* [About this task] Where a line in the listing below contains the word "phase", copy that line.

Records for processing START

First-principles data

compound  system  theory  Rh-Cl distance in the transition state (breaking bond) [Å]  magnitude of the transition state's imaginary frequency (rigid slab) [cm-1]  net Bader charge on the adsorbate in the transition state [e]  zero-point correction to the forward barrier [eV]
*RhCl(CO)$_2$ → *Rh(CO)$_2$ + *Cl on Rh(111) predosed with chlorine to 3.0 atoms nm⁻²  periodic surface cell of 1.01 square nanometres  rev-vdW-DF2  4.36  56  -0.59  -0.01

With DFT-r2SCAN, we obtain for the amorphous-SiO₂/mostly crystalline HfO₂ interface with an oxide layer of Al and Ca in a 50:50 ratio at a dose of 3.6×10¹⁴ cations per cm² (remark: a learned potential made the glass; this method failed its lab check) a threshold voltage shift of -0.305 V, a Δt (thickness added to the stack) of 1.058 angstrom and an excess energy per cation over the crystalline oxide of -0.191 eV.
With DFT-HSE06, we obtain for interstitial H at the Al(001)/Si(001) interface (1.69×10¹⁴ per cm²) (remark: an idealized interface; the same calculation in r2SCAN failed its lab check) a ΔSBH for electrons (doped − undoped) of 0.00 eV.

Calculated properties

RbBaBi in P63/mmc was studied in r2SCAN+rVV10, where its bulk modulus equals 23 GPa.
Re2B in I4/mcm was studied in r2SCAN, where its bulk modulus equals 402 GPa.
Within PBE, ScBe2 in Fd-3m is found to have a bulk modulus of 91 GPa.
NdCrB2S in P3m1 was studied in PBE, where its bulk modulus equals 132 GPa.
Within r2SCAN, WMo2Si6 in I4/mmm is found to have a bulk modulus of 225 GPa.
Al2CrTe4 in I4/m was studied in r2SCAN, where its bulk modulus equals 20 GPa.
TiCrBeB2 in P42/mnm (nonmagnetic calculation) was studied in r2SCAN, where its bulk modulus equals 229 GPa.
Sc2BeC2 in I4/mmm was studied in PBE, where its bulk modulus equals 127 GPa.
Within r2SCAN, Lu3Ni2AgAl3 in P-62m (no spin) is found to have a bulk modulus of 102 GPa.
K2LiMnF6 in I4/mmm was studied in r2SCAN+U, where its bulk modulus equals 52 GPa.
KMnP in P4/nmm was studied in r2SCAN+rVV10, where its bulk modulus equals 35 GPa.
Within PBE, ditungsten trinitride in I4/mmm is found to have a bulk modulus of 292 GPa.
When VSi2 (P6422) is measured, the bulk modulus is 167.2 GPa (single crystal, Hill average of measured single-crystal elastic constants). Within PBE, C40 vanadium disilicide is found to have a bulk modulus of 175 GPa.
Within r2SCAN+rVV10, RbMg2HTe2 in P4/mmm is found to have a bulk modulus of 29 GPa.
Within PBE, LaAu2Al in Cmcm is found to have a bulk modulus of 86 GPa.
Within r2SCAN, V4TcAs4 in I4/m is found to have a bulk modulus of 127 GPa.
Pb2GeSiO6 in R-3 was studied in r2SCAN+rVV10, where its bulk modulus equals 49 GPa.
Within r2SCAN+U, CoHfF6 in P21/c is found to have a bulk modulus of 12 GPa.
Within r2SCAN, Hf3Hg in R3m is found to have a bulk modulus of 108 GPa.
CeNiC2 in Cc (nonmagnetic calculation) was studied in r2SCAN, where its bulk modulus equals 162 GPa.
Within PBE, V7B10P2 in P-6m2 is found to have a bulk modulus of 258 GPa.
ScNbIn2 in P4/mmm was studied in r2SCAN, where its bulk modulus equals 102 GPa.
Within r2SCAN+rVV10, SnCl2F2 in I4/mmm is found to have a bulk modulus of 27 GPa.
Within r2SCAN+rVV10, KSi2O4Cl in R-3m is found to have a bulk modulus of 37 GPa.
dicalcium lead tetraoxide in Pbam was studied in r2SCAN+rVV10, where its bulk modulus equals 122 GPa.
TiWFe2B2 in P-62m was studied in r2SCAN, where its bulk modulus equals 250 GPa.
Within r2SCAN, Cu3AsS4 in P-43m is found to have a bulk modulus of 80 GPa.
Within r2SCAN, EuNbO2N in Pmc21 is found to have a bulk modulus of 156 GPa.
Within PBE, Li2Rh3B2 in Pbam is found to have a bulk modulus of 162 GPa.
YFe2B2 in Fddd was studied in PBE, where its bulk modulus equals 175 GPa.
ZnMnTi2O6 in R3 was studied in r2SCAN, where its bulk modulus equals 183 GPa.
Sc2Be17 in R-3m was studied in PBE, where its bulk modulus equals 114 GPa.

Formula & Symmetry & System & Method & Electron affinity [eV] & lab value \\
\hline
ZnSe & No. 160 & (11-20) slab, 8.0 Å thick film & optB88-vdW & 3.67 & ZnSe (F-43m): electron affinity = 3.9 eV \\
Rb2PdF6 & No. 225 & (111) slab, 4.9 Å thick film & r2SCAN & 4.37 & - \\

First-principles data

When Cs3Rb2Ca2As3 (Imm2) is calculated with DFT-PBE, the mean distance from Cs to its 11 nearest neighbours is 3.834 Å.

DFT (r2SCAN) run on In2GaSb3 (P3m1), (11-20) surface plane, 9.0 Å thick finished: ionization potential = 4.77 eV
DFT (LDA) run on HfTiC2 (R-3m), (10-10) surface plane, 5.5 Å thick finished: WF = 3.92 eV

DFT results

r²SCAN run on Pt3Pb2Te2 (space group R-3m) finished: ρ_calc = 12.44 g/cc, atomization energy per atom = 4.16 eV per atom, total density of states (TDOS) at EF = 0.42 per eV per atom
r²SCAN run on Ag2AuGe (space group Pmmn) finished: G-modulus = 16 GPa, Young's modulus E = 47 GPa
r²SCAN run on Tc3Co(30-31) (space group P6_3/mmc), spin-unpolarized finished: surface energy = 3.1 J/m2
r²SCAN run on CmTi2O6 (space group C2/m) finished: highest magnetic moment on any atom = 5.69 μ_B, spontaneous magnetization = 0.63 T
r²SCAN run on Y3HfN4 (space group R-3m), dilute solid solution of oxygen finished: ΔH_sol(O on N site) = -6.54 eV, enthalpy of solution of O substituting for N at the solubility limit = 0.04 eV, relaxation volume of O on the N site = -2.0 Å³
r²SCAN run on Hf2Ru5Ga2 (space group P-3m1) finished: calculated band gap Eg = 0.0 eV
r²SCAN run on Pr2VO4(AsO4) (space group I-4m2) finished: ρ_calc = 5.04 g/cc, energy relative to the most stable decomposition products = 2 meV per atom
r²SCAN+U run on Ti3Nb2O10 (space group P42/mnm) finished: G-modulus = 90 GPa, Young's modulus E = 235 GPa
an independent-particle absorption spectrum (r²SCAN, shifted to HSE06's gap) run on TlZnScSe3 (space group R3m), gap: HSE06, wavelength: 589, thickness: 500 finished: calculated optical absorption edge minus bandgap = 0.74 eV, refractive index at 589 nm = 3.13, double refraction for 589 nm light = 0.229
r²SCAN+rVV10, against HSE06's band edges run on ordered SnTe0.5S0.5 (space group P2_1/m), hydrogen in an interstitial position (H_i) finished: donor level below the CBM = 0.47 eV, energy of the defect's acceptor level (E_VBM = 0) = 0.33 eV, depth of the deepest CTL from the closest band edge = 0.33 eV, H⁺ interstitial formation energy at the valence band edge = 1.32 eV
r²SCAN run on Ti2GaSi3(001) (space group Pmma), slab: large finished: H adsorption energy (r2SCAN) = -0.09 eV, r2SCAN-calculated adsorption energy E_ads for CO = -1.37 eV, E_ads(H) − E_ads(CO) (r²SCAN) = 1.29 eV
r²SCAN run on silicon(IV) oxide (SiO2) (space group I-42d), (100) face finished: ionization potential = 5.5 eV [experiment: SiO2 (amorphous): ionisation energy 9.4 eV]
a search for surface states (r²SCAN+rVV10) run on ZnBe3Se4 (space group C2) (remark: may differ on a face or cut of like energy) finished: calculated band gap narrowing due to unoccupied surface states = 0.25 eV, calculated in-gap extent of occupied surface states above the bulk VBM = 0.00 eV, calculated total extent of surface states into the band gap = 0.25 eV
G0W0 with spin-orbit coupling run on Bi3AsO6 (space group P2_1) finished: calculated band gap Eg = 3.1 eV
HSE run on LuTh2GeSi4 (space group Amm2) finished: net spin moment = 0.0 μB/atom
r²SCAN run on Sr6PtTi5O18 (space group C2/m) finished: ρ_calc = 5.77 g/cc, energy relative to the most stable decomposition products = -2 meV per atom, atomization energy per atom = 6.20 eV per atom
Computed values

## the reaction Al(CH3CH(CH2)CH3)(acac)* → Al(acac)* + CH3CH(CH2)CH3* on Al/Sc-terminated Al3Sc(111), acac: acetylacetonate
RPBE//rev-vdW-DF2 results
activation barrier from the adsorbed reactant: 0.63 eV

## CH2* → CH* + H* on Ru(10-15)
rev-vdW-DF2 results
remark: this method missed its lab check
activation barrier from the adsorbed reactant: 0.31 eV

Formula, Method, Interface energy [J/m^2]
AlN(000-1)–CaSi2 interface, r²SCAN, 1.38
InAlAs2(001)–AuCu interface, r²SCAN, 0.56
α-FeSi2 on Ge(111), r²SCAN, 1.75
AlN(0001)–OsB2 interface, r²SCAN, 2.04
CaGe2 on AlGaN2(0001), r²SCAN, 1.05
BP(001)–YPt2 interface, r²SCAN, 0.78
c-BN(001)–MgAg interface, r²SCAN, 3.66
H-terminated diamond(110)–Nb3Ir interface, r²SCAN, 1.83
"Si(110)–NiSi interface, with Au segregation", r²SCAN, 1.21
BP(110)–Zr interface, r²SCAN, -1.54
Pt3Sn on InGaP2(001), r²SCAN, 0.09
6H-SiC(0001)–CuTe interface, r²SCAN, 1.81
"Si(111)–Ru2Si interface, with Ba segregation", r²SCAN, -0.04
InGaP2(001)–α-FeSi2 interface, r²SCAN, 1.68
VNi2 on Si(111), r²SCAN, -0.27
TiPdGe on Ga2AsP(001), r²SCAN, 0.55
GaN(0001)–Ba interface, r²SCAN, 1.23
YSe on α-Ga2O3(0001), r²SCAN, -1.10
Si(111)–LaIr5 interface, r²SCAN, -1.93
"Si(111)–Hf3Si2 interface, with Y segregation", r²SCAN, 0.50
GaN(10-10)–TaC interface, r²SCAN, 1.63
ZnO(0001)–Gd5Si3 interface, r²SCAN, -4.46
α-Ga2O3(0001)–ScAu interface, r²SCAN, -5.50
BP(110)–YSi interface, r²SCAN, 0.53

Compound & Symmetry & Method & Volume [Å³/atom] & measured \\
\hline
SrPd3Au9 & C2/m & DFT (r2SCAN) & 18.6 & - \\
rhombohedral HfScPTe & #160 & DFT (r2SCAN) & 21.3 & - \\
CuAsS2 & Pna21 & DFT (r2SCAN) & 21.2 & - \\
triclinic MnAgLi2Cl6 & #1 & r2SCAN+U & 20.8 & - \\
WRhIr & P21/m & DFT (r2SCAN) & 14.4 & - \\
C24H20I8N2 & P-1 & r2SCAN+rVV10 & 14.3 & - \\
orthorhombic Ga2PdSr & #63 & DFT (r2SCAN) & 21.8 & - \\
Sr2Pt4InGa3 & P-4m2 & DFT (r2SCAN) & 20.6 & - \\
Ba2TmAg5S6 & C2/m & DFT (r2SCAN) & 23.1 & - \\
monoclinic GaBa2LiO4 & #11 & DFT (r2SCAN) & 15.5 & - \\
rhombohedral Ta6SnK2Br18 & #148 & r2SCAN+rVV10 & 27.3 & - \\
triclinic C16H8O3 & #2 & r2SCAN+rVV10 & 10.2 & - \\
trigonal indium selenoiodide & #156 & r2SCAN+rVV10 & 31.1 & InSeI (I41/a): volume 36.45 Å³/atom (diffraction) \\
V8Co & I4/mmm & DFT (r2SCAN) & 12.8 & - \\
monoclinic ordered Sn0.5Ge0.5Se & #11 & r2SCAN+rVV10 & 24.8 & - \\
monoclinic Sn2GeS4 & #14 & r2SCAN+rVV10 & 25.0 & - \\
hexagonal AgCuBa2As2 & #187 & r2SCAN+rVV10 & 26.1 & - \\
Mn3Ni & P4/mmm & DFT (r2SCAN) & 13.5 & - \\
hexagonal FeDy6Sb2 & #189 & r2SCAN+rVV10 & 26.5 & volume 26.45 Å³/atom (diffraction) \\
monoclinic Ga3Co2Ca2 & #12 & DFT (r2SCAN) & 18.4 & - \\
rhombohedral Au2Mg2LaGe2 & #166 & DFT (r2SCAN) & 20.3 & - \\
tetragonal Ir2CrMo & #139 & DFT (r2SCAN) & 14.2 & - \\
cubic TlCs2AsF6 & #225 & DFT (r2SCAN) & 20.9 & - \\
rhombohedral SnSc2CoO6 & #146 & r2SCAN+U & 11.6 & - \\
rhombohedral ZnAuPd2Sc4 & #166 & DFT (r2SCAN) & 18.4 & - \\
orthorhombic Mo2Sr2O5N & #47 & r2SCAN+U & 12.8 & - \\
hexagonal SnNb4C2S & #187 & DFT (r2SCAN) & 14.9 & - \\
Sr5Cr3O12F & P63 & r2SCAN+U & 15.2 & - \\
Ba3Sr3Ga4 & Amm2 & DFT (r2SCAN) & 37.0 & - \\
tetragonal BiRhNa & #129 & DFT (r2SCAN) & 23.1 & - \\
cubic AlY3 & #221 & DFT (r2SCAN) & 27.6 & - \\
monoclinic InBiLi2Se4 & #10 & DFT (r2SCAN) & 23.0 & - \\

Calculated properties

monoclinic VMn2S4 in C2/m, No. 12 was studied in DFT (r2SCAN), where its cell volume per atom equals 17.7 Å^3/atom.
Within rVV10, Sb_Bi in monoclinic BiTeO3I in P2_1/c, No. 14 (1 in every 4 substituted) (remark: doubtful: the cell isn't fully relaxed) is found to have a substitution energy of 0.40 eV.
Computed values

[r²SCAN+rVV10 with HSE06 band edges] zinc blende indium(III) arsenide, Cl_i center (remark: a lower state may be missing; this method missed its lab check): highest stable charge = 1 e, lowest stable charge = 0.00 e
[HSE06 hybrid DFT] α-Ga2O3 in R-3c, Hf on Ga's site (remark: a further charge may be stable; this method missed its lab check): highest stable charge = 1 e, lowest stable charge = 0.00 e
[HSE06 hybrid DFT] w-indium(III) nitride, Ge_In center (remark: a further charge may be stable; this method missed its lab check): highest stable charge = 1 e, lowest stable charge = 0.00 e
[HSE06 hybrid DFT] quartz (silicon dioxide) in P3_221, Al_i center (remark: a lower state may be missing; this method missed its lab check): highest stable charge = 3 e, lowest stable charge = -1 e
[r²SCAN with HSE06 band edges] c-boron nitride, Cu at the B position (remark: this method missed its lab check): highest stable charge = 1 e, lowest stable charge = -2 e
[HSE06 hybrid DFT] 3C-SiC in F-43m, Rh on C's site: highest stable charge = 1 e, lowest stable charge = 0.00 e
[HSE06 hybrid DFT] indium gallium zinc oxide in R3m, Br_O center, at the 3a Wyckoff position with 1 Ga + 3 Zn neighbours, average distance 1.98 Å (remark: a further charge may be stable; this method missed its lab check): highest stable charge = 1 e, lowest stable charge = 0.00 e
[HSE06 hybrid DFT] ordered Ge0.25Si0.75 in P-4m2, Ta_Ge center, ordered phase of the alloy (remark: this method missed its lab check): highest stable charge = 1 e, lowest stable charge = -1 e
[HSE06 hybrid DFT] wurtzite CdS in P63mc, As on S's site (remark: a charge may not be stable; a further charge may be stable; not checked against measurements): highest stable charge = 5 e
[HSE06 hybrid DFT] ZrO2 in P42/nmc, Pt on Zr's site (remark: a further charge may be stable; the carriers may be the host's own; a charge may not be stable): highest stable charge = 6 e
[DD-RSH-CAM] tetragonal PTO, In_Pb center (remark: a further charge may be stable; this method missed its lab check): highest stable charge = 1 e, lowest stable charge = -1 e
[r²SCAN with HSE06 band edges] zinc blende boron arsenide, H_As center (remark: a further charge may be stable): highest stable charge = 1 e, lowest stable charge = -1 e
[r²SCAN with HSE06 band edges] ordered In0.125Al0.875N in Cm, As_N center, chemically ordered alloy, 2a site, 4 Al neighbors, mean bond length 1.94 Å (remark: a further charge may be stable; a charge may not be stable): highest stable charge = 6 e
[HSE06 hybrid DFT] ordered In0.75Al0.25As in P-43m, Sb_In center, ordered phase of the alloy (remark: a further charge may be stable): highest stable charge = 2 e, lowest stable charge = 0.00 e
[r²SCAN with HSE06 band edges] boron carbide in Cm, Cr_i center (remark: a lower state may be missing; a charge may not be stable): highest stable charge = 3 e
[HSE06 hybrid DFT] anatase titania, Ni_i center (remark: a further charge may be stable; a lower state may be missing; this method missed its lab check): highest stable charge = 4 e, lowest stable charge = 0.00 e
Computed values

* α-cristobalite SiO2(101) with 4.9 single silanols per nm², etch step (*O)3Si(NH2) + H2O(g) → (*O)2Si(NH2)(OH) + *OH (H2O breaking the Si-O back bond), 1.63 nm² cell: r²SCAN+rVV10 product Si-O bond length (new bond) 1.61 Å, product O-H bond length (new bond) 0.97 Å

| Formula | Case | Functional | Remark | Energy change from the stoichiometric interface (relative to F2 at 0 K, uncorrected) [eV per F added] |
|---|---|---|---|---|
| orthorhombic (Pca2_1) Hf0.5Zr0.5O2(111) ferroelectric capacitor with Ru(0001) electrodes at zero bias | 6 cation planes thick, ordered alloy, hcp Ru strained to fit the film, abrupt single-domain model, polarization counted from cubic fluorite, with 1/2 F added for each outermost cation at its top interface, polarized away from the top interface | PBEsol with a finer k-mesh on r2SCAN+rVV10 geometries | not checked against measurements; includes any change in the interface's reconstruction | -3.06 |
| orthorhombic (Pca2_1) Hf0.5Zr0.5O2(001) ferroelectric capacitor with Mo(110) electrodes at zero bias | 8 cation planes thick, ordered alloy, bcc Mo strained to fit the film, abrupt single-domain model, polarization counted from cubic fluorite, with 1/2 F added for each outermost cation at its top interface, polarized toward the top interface | LDA on r2SCAN+rVV10 geometries | not checked against measurements; includes any change in the interface's reconstruction | -4.43 |
| parallel-plate capacitor of wurtzite-type Al0.67Sc0.33N(0001) with both Al(111) plates grounded | 8 cation planes thick, ordered alloy with zigzag chains of the rarer cation, fcc Al strained to fit the film, abrupt single-domain model, with 1/3 F added for each outermost cation at its top interface, polarized toward the top interface | PBEsol on r2SCAN+rVV10 geometries | not checked against measurements; an electrode reconstructed; an electrode reconstructed in the reference capacitor; includes any change in the interface's reconstruction | -3.91 |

Computed values

Q: What does PET-OMAD-S (machine-learned potential) give for ordered Mg₂Sn₀.₇₅Ge₀.₂₅ in Pm3̄m, no. 221?
A: The bulk modulus B is 40 GPa.

Task: estimate the PET-OMat-S (machine-learned potential) result for Ba₂IrPtO₆ in Fm3̄m, no. 225 (remark: not the ground state).
Answer: bulk modulus B 135 GPa

Task: estimate the PET-OMat-S (machine-learned potential) result for ordered ZnGe₀.₅Si₀.₅N₂ in I4̄2m, no. 121.
Answer: bulk modulus B 179 GPa

Task: estimate the MACE-MPA-0 (machine-learned potential) result for TaRuNiCu in I-4m2.
Answer: bulk modulus B 236 GPa

Q: What does GGA-PBEsol give for PdAu₂Zn in I4̄m2, no. 119?
A: The bulk modulus B is 170 GPa.

Q: What does PET-MAD-S 1.6 (machine-learned potential) give for LaPt₃P in P4mm, no. 99?
A: The bulk modulus B is 144 GPa.

Q: What does GGA-PBEsol give for SrIrNi in Imma, no. 74?
A: The bulk modulus B is 127 GPa.

Task: estimate the PET-OMAD-S+D3(BJ) (machine-learned potential) result for Ag₂HgSnSe₂S₂ in C2, no. 5.
Answer: bulk modulus B 55 GPa

Task: estimate the GGA-PBEsol result for Hg3SSe2 in I-4m2.
Answer: bulk modulus B 54 GPa

Task: estimate the GGA-PBEsol result for IrAlS in Pmn21.
Answer: bulk modulus B 153 GPa

Task: estimate the PET-OMAD-S (machine-learned potential) result for In₂Ga₂P₃Bi in R3m, no. 160.
Answer: bulk modulus B 58 GPa

Q: What does r²SCAN give for CaMn2NAs in Cmcm (remark: not the ground state; doubtful: it relaxed to a cell whose proportions differ from the given one's by over 8%)?
A: The bulk modulus B is 80 GPa.

Task: estimate the SevenNet-l3i5 (machine-learned potential) result for ZnSnCl6 in R-3.
Answer: bulk modulus B 29 GPa

Task: estimate the DFT-LDA result for Hf₂N₂Se in P6₃/mmc, no. 194.
Answer: bulk modulus B 183 GPa

Task: estimate the HSE result for Ti₆HfAl in P6̄m2, no. 187.
Answer: bulk modulus B 121 GPa

Task: estimate the GGA-PBEsol result for Cu3Sn4 in C2/m.
Answer: bulk modulus B 83 GPa

Q: What does PET-MAD-S 1.6 (machine-learned potential) give for ordered Al₀.₆In₀.₄P₀.₈Sb₀.₂ in P1, no. 1?
A: The bulk modulus B is 66 GPa.

Task: estimate the GGA-PBEsol result for Hf₂Nb₂CN₂ in Imm2, no. 44.
Answer: bulk modulus B 253 GPa

Q: What does GGA-PBEsol give for In2Al2AsBi3 in P3m1?
A: The bulk modulus B is 43 GPa.

Q: What does MACE-MPA-0 (machine-learned potential) give for Ba₂AlAsO₆ in Fm3̄m, no. 225?
A: The bulk modulus B is 156 GPa.

Task: estimate the HSE result for Be5Ti in P6/mmm.
Answer: bulk modulus B 133 GPa

Task: estimate the GGA-PBEsol result for K₂MgHfTe₄ in I4̄2m, no. 121.
Answer: bulk modulus B 20 GPa

Q: What does PET-OMat-S (machine-learned potential) give for SnNb2GaSb2 in P-4m2?
A: The bulk modulus B is 109 GPa.

Q: What does PET-MAD-S 1.6 (machine-learned potential) give for KCdYF₆ in P312, no. 149?
A: The bulk modulus B is 28 GPa.

Task: estimate the GGA-PBEsol result for Ba₄Ra₂As₃I₃ in P1̄, no. 2.
Answer: bulk modulus B 26 GPa

Q: What does PET-MAD-S 1.6 (machine-learned potential) give for Rb2NaLiSe2 in P-4m2?
A: The bulk modulus B is 23 GPa.

Q: What does GGA-PBEsol give for CaSnSb₂O₈ in Cmmm, no. 65 (remark: doubtful: it relaxed to a cell whose proportions differ from the given one's by over 8%)?
A: The bulk modulus B is 161 GPa.

Task: estimate the r²SCAN result for AgMnInS3 in P1.
Answer: bulk modulus B 59 GPa

Q: What does optPBE-vdW give for MgScNi in I4mm?
A: The bulk modulus B is 63 GPa.

Q: What does HSE give for HfCuAl in P4/nmm, no. 129?
A: The bulk modulus B is 117 GPa.

Q: What does GGA-PBEsol give for TiCo₂Al₂ in I4/mmm, no. 139?
A: The bulk modulus B is 153 GPa.

Task: estimate the PET-OMAD-S (machine-learned potential) result for ordered InP₀.₆Sb₀.₄ in R3m, no. 160.
Answer: bulk modulus B 53 GPa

Records for processing END

* [Solution below]
[HSE06 hybrid DFT] ordered Ge0.25Si0.75 in P-4m2, Ta_Ge center, ordered phase of the alloy (remark: this method missed its lab check): highest stable charge = 1 e, lowest stable charge = -1 e
[HSE06 hybrid DFT] ordered In0.75Al0.25As in P-43m, Sb_In center, ordered phase of the alloy (remark: a further charge may be stable): highest stable charge = 2 e, lowest stable charge = 0.00 e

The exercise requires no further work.